1. Given the matrix $A$ of a mapping, find a similar matrix $\tilde{A}$ which is easier to use

Let $A$ \begin{pmatrix} 2 & 1
1 & 2 \end{pmatrix}

be the matrix of an endomorphism $T:R^2 \rightarrow R^2$, wrt the canonical basis $C$ of $R^2$ for both the domain and codomain.

The determinant of $A - \lambda I$ is $\lambda^2 - 4 \lambda + 3 = (\lambda -1)(\lambda-3)$, so $A$ has two distinct eigenvalues $1$ and $3$.

A = np.array([[2, 1],[1, 2]])
A

array([[2, 1],
       [1, 2]])

eigenvalues, eigenvectors = np.linalg.eig(A)
print(eigenvalues)

[3. 1.]

The eigenspace of $A$ associated with $1$ is the set of vectors

\begin{pmatrix} x_1
x_2
\end{pmatrix}

such that

\begin{cases} 2 x_1 + x_2 &=x_1
x_1 + 2 x_2 &=x_2 \end{cases}

that is such that $x_1=-x_2$. The same kind of computation shows that the eigenspace associated with $3$ is the set of vectors such as $x_1=x_2$.
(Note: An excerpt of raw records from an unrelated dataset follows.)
Relaxed crystal structures

SrHf5N7 (Cmcm), relaxed in r2SCAN:
{"group": "Cmcm", "cell": {"a": 3.191, "b": 10.664, "c": 19.621}, "sites": [["Sr", "4c", 0, 0.2196, 0.25], ["Hf", "4a", 0, 0, 0], ["Hf", "8f", 0, 0.2615, 0.576], ["Hf", "8f", 0, 0.473, 0.1545], ["N", "4c", 0, 0.5386, 0.25], ["N", "8f", 0, 0.0953, 0.1014], ["N", "8f", 0, 0.1605, 0.6634], ["N", "8f", 0, 0.364, 0.0321]]}

Hf5TiN6 (P-3m1), relaxed in r2SCAN:
{"group": "P-3m1", "cell": {"a": 3.157, "c": 15.839}, "sites": [["Ti", "1a", 0, 0, 0], ["Hf", "1b", 0, 0, 0.5], ["Hf", "2d", "2/3", "1/3", 0.1539], ["Hf", "2d", "2/3", "1/3", 0.3345], ["N", "2d", "1/3", "2/3", 0.0765], ["N", "2c", 0, 0, 0.2442], ["N", "2d", "1/3", "2/3", 0.4168]]}

Hf4Zr3N8 (C2/m), relaxed in r2SCAN:
{"group": "C2/m", "cell": {"a": 9.054, "b": 9.057, "c": 6.396, "beta": 134.91}, "sites": [["Hf", "2a", 0, 0, 0], ["Hf", "2c", 0, 0, 0.5], ["Hf", "4e", 0.25, 0.25, 0], ["Zr", "2d", 0, 0.5, 0.5], ["Zr", "4f", 0.25, 0.25, 0.5], ["N", "4g", 0, 0.24, 0], ["N", "4h", 0, 0.2471, 0.5], ["N", "4i", 0.237, 0, 0.4788], ["N", "4i", 0.2383, 0, 0.9956]]}

YHf5N6 (C2/m), relaxed in r2SCAN:
{"group": "C2/m", "cell": {"a": 5.605, "b": 9.692, "c": 5.607, "beta": 109.48}, "sites": [["Y", "2a", 0, 0, 0], ["Hf", "2d", 0, 0.5, 0.5], ["Hf", "4g", 0, 0.3335, 0], ["Hf", "4h", 0, 0.1652, 0.5], ["N", "4i", 0.2585, 0, 0.7453], ["N", "8j", 0.242, 0.3285, 0.7409]]}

We can check that this indeed corresponds to the eigenvectors found by numpy.

print(eigenvectors)
print(np.array_equal (A @ eigenvectors[:,0], 3. * eigenvectors[:,0]))
print(np.array_equal (A @ eigenvectors[:,1], 1. * eigenvectors[:,1]))

[[ 0.70710678 -0.70710678]
 [ 0.70710678  0.70710678]]
True
True

Let $U = (\mathbf{u_1}, \mathbf{u_2})$ be the ordered basis of $R^2$ consisting of the eigenvectors of $A$. We choose as representatives of these eigenvectors $\mathbf{u_1}=\begin{pmatrix} 1
1
\end{pmatrix}$ and $\mathbf{u_2}=\begin{pmatrix} -1
1
\end{pmatrix}$

The matrix $\big(\begin{smallmatrix} 1 & -1
1 & 1
\end{smallmatrix}\big)$ is the representation of these basis vectors wrt the canonical basis $C$, and thus a change of basis matrix $P$ from $U$ to $C$.
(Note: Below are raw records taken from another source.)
Relaxed structures: NiAgCu2

Films of NiAgCu2 with (100) faces were cut to different thicknesses. Each has the bulk's composition, and bare surfaces. The in-plane lattice was held at the bulk's, and all atoms relaxed.

The (100) surface of NiAgCu2 (I-4m2), 3.7 Å film, relaxed in r2SCAN (VASP):
8
Lattice="3.7093 0 0 0 7.346 0 0 0 14.843" pbc="T T F"
Ag 1.855 3.506 6.112
Cu 0 5.761 6.506
Cu 1.855 0.102 6.843
Ni 0 1.649 6.845
Cu 0 3.775 8
Ni 1.855 5.322 7.998
Cu 1.855 2.088 8.337
Ag 0 7.179 8.731

The (100) surface of NiAgCu2 (I-4m2), 3.7 Å film, relaxed in PBEsol (Quantum ESPRESSO):
8
Lattice="3.6812 0 0 0 7.2994 0 0 0 14.843" pbc="T T F"
Ag 1.841 3.515 6.137
Cu 0 5.697 6.52
Cu 1.841 0.087 6.818
Ni 0 1.65 6.811
Cu 0 3.737 8.025
Ni 1.841 5.3 8.032
Cu 1.841 2.047 8.323
Ag 0 7.165 8.706

The (100) surface of NiAgCu2 (I-4m2), 5.5 Å film, relaxed in r2SCAN (VASP):
12
Lattice="3.7093 0 0 0 7.346 0 0 0 16.686" pbc="T T F"
Ag 1.855 3.654 6.349
Cu 1.855 0.044 6.547
Ni 0 1.82 6.628
Cu 0 5.515 6.603
Cu 1.855 1.894 8.343
Cu 0 3.668 8.343
Ni 1.855 5.447 8.343
Ag 0 7.329 8.343
Cu 1.855 0.044 10.139
Ni 0 1.82 10.058
Cu 0 5.515 10.083
Ag 1.855 3.654 10.337

The (100) surface of NiAgCu2 (I-4m2), 5.5 Å film, relaxed in PBEsol (Quantum ESPRESSO):
12
Lattice="3.6812 0 0 0 7.2994 0 0 0 16.686" pbc="T T F"
Ag 1.841 3.634 6.366
Cu 1.841 0.035 6.547
Ni 0 1.806 6.63
Cu 0 5.486 6.595
Cu 1.841 1.878 8.343
Cu 0 3.65 8.343
Ni 1.841 5.415 8.343
Ag 0 7.281 8.343
Cu 1.841 0.035 10.139
Ni 0 1.806 10.056
Cu 0 5.486 10.091
Ag 1.841 3.634 10.32

The (100) surface of NiAgCu2 (I-4m2), 7.4 Å film, relaxed in r2SCAN (VASP):
16
Lattice="3.7093 0 0 0 7.346 0 0 0 18.529" pbc="T T F"
Ag 1.855 3.636 6.304
Cu 1.855 0.05 6.567
Ni 0 1.774 6.641
Cu 0 5.576 6.585
Cu 0 3.674 8.231
Ni 1.855 5.487 8.238
Cu 1.855 1.845 8.324
Ag 0 7.342 8.431
Ag 1.855 3.669 10.098
Cu 0 5.518 10.205
Cu 1.855 0.001 10.298
Ni 0 1.814 10.291
Cu 1.855 1.903 11.944
Ni 1.855 5.447 11.888
Cu 0 3.723 11.962
Ag 0 7.309 12.225

The (100) surface of NiAgCu2 (I-4m2), 7.4 Å film, relaxed in PBEsol (Quantum ESPRESSO):
16
Lattice="3.6812 0 0 0 7.2994 0 0 0 18.529" pbc="T T F"
Ag 1.841 3.618 6.323
Cu 1.841 0.044 6.574
Ni 0 1.764 6.642
Cu 0 5.539 6.584
Cu 0 3.651 8.24
Ni 1.841 5.452 8.249
Cu 1.841 1.835 8.323
Ag 0 7.295 8.429
Ag 1.841 3.645 10.1
Cu 0 5.485 10.206
Cu 1.841 0.001 10.289
Ni 0 1.802 10.28
Cu 1.841 1.889 11.945
Ni 1.841 5.414 11.887
Cu 0 3.693 11.955
Ag 0 7.267 12.206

For a vector represented in $U$ as $\begin{pmatrix} z_1
z_2
\end{pmatrix}$ its representation $\begin{pmatrix} x_1
x_2
\end{pmatrix}$ in $C$ is obtained $\begin{pmatrix} 1 & -1
1 & 1
\end{pmatrix} \begin{pmatrix} z_1
z_2
\end{pmatrix}=\begin{pmatrix} x_1
x_2
\end{pmatrix} $ from which it can be derived that $\begin{cases} z_1 &=\frac{1}{2}(x_1 + x_2)
z_2 &=\frac{1}{2}(x_2 -x_1)
\end{cases}$

So the passage matrix from $C$ to $U$ is $\begin{pmatrix} \frac{1}{2} & \frac{1}{2}
-\frac{1}{2} &\frac{1}{2}
\end{pmatrix}$ which is $P^{-1}$.

# The two changes of basis matrices
P = np.matrix([[1, -1],[1, 1]])
P_inv = P.I
print("P : from B to C\n", P)
print("inverse of P : from C to B\n",P_inv)

P : from B to C
 [[ 1 -1]
 [ 1  1]]
inverse of P : from C to B
 [[ 0.5  0.5]
 [-0.5  0.5]]

We are now in a position to compute the transformation matrix $\tilde{A}$ of the linear mapping $T$ wrt the new basis $U$: \(\tilde{A} = P^{-1}AP\)

A = np.matrix(A)
A_tilde = P_inv @ A @ P
A_tilde

matrix([[3., 0.],
        [0., 1.]])

which is the diagonal matrix of the eigenvalues of $A$. So it seems that to perform the transformation $T$ it is better to operate on points represented in $B$ using the matrix $\tilde{A}$ (wich is “similar” to $A$).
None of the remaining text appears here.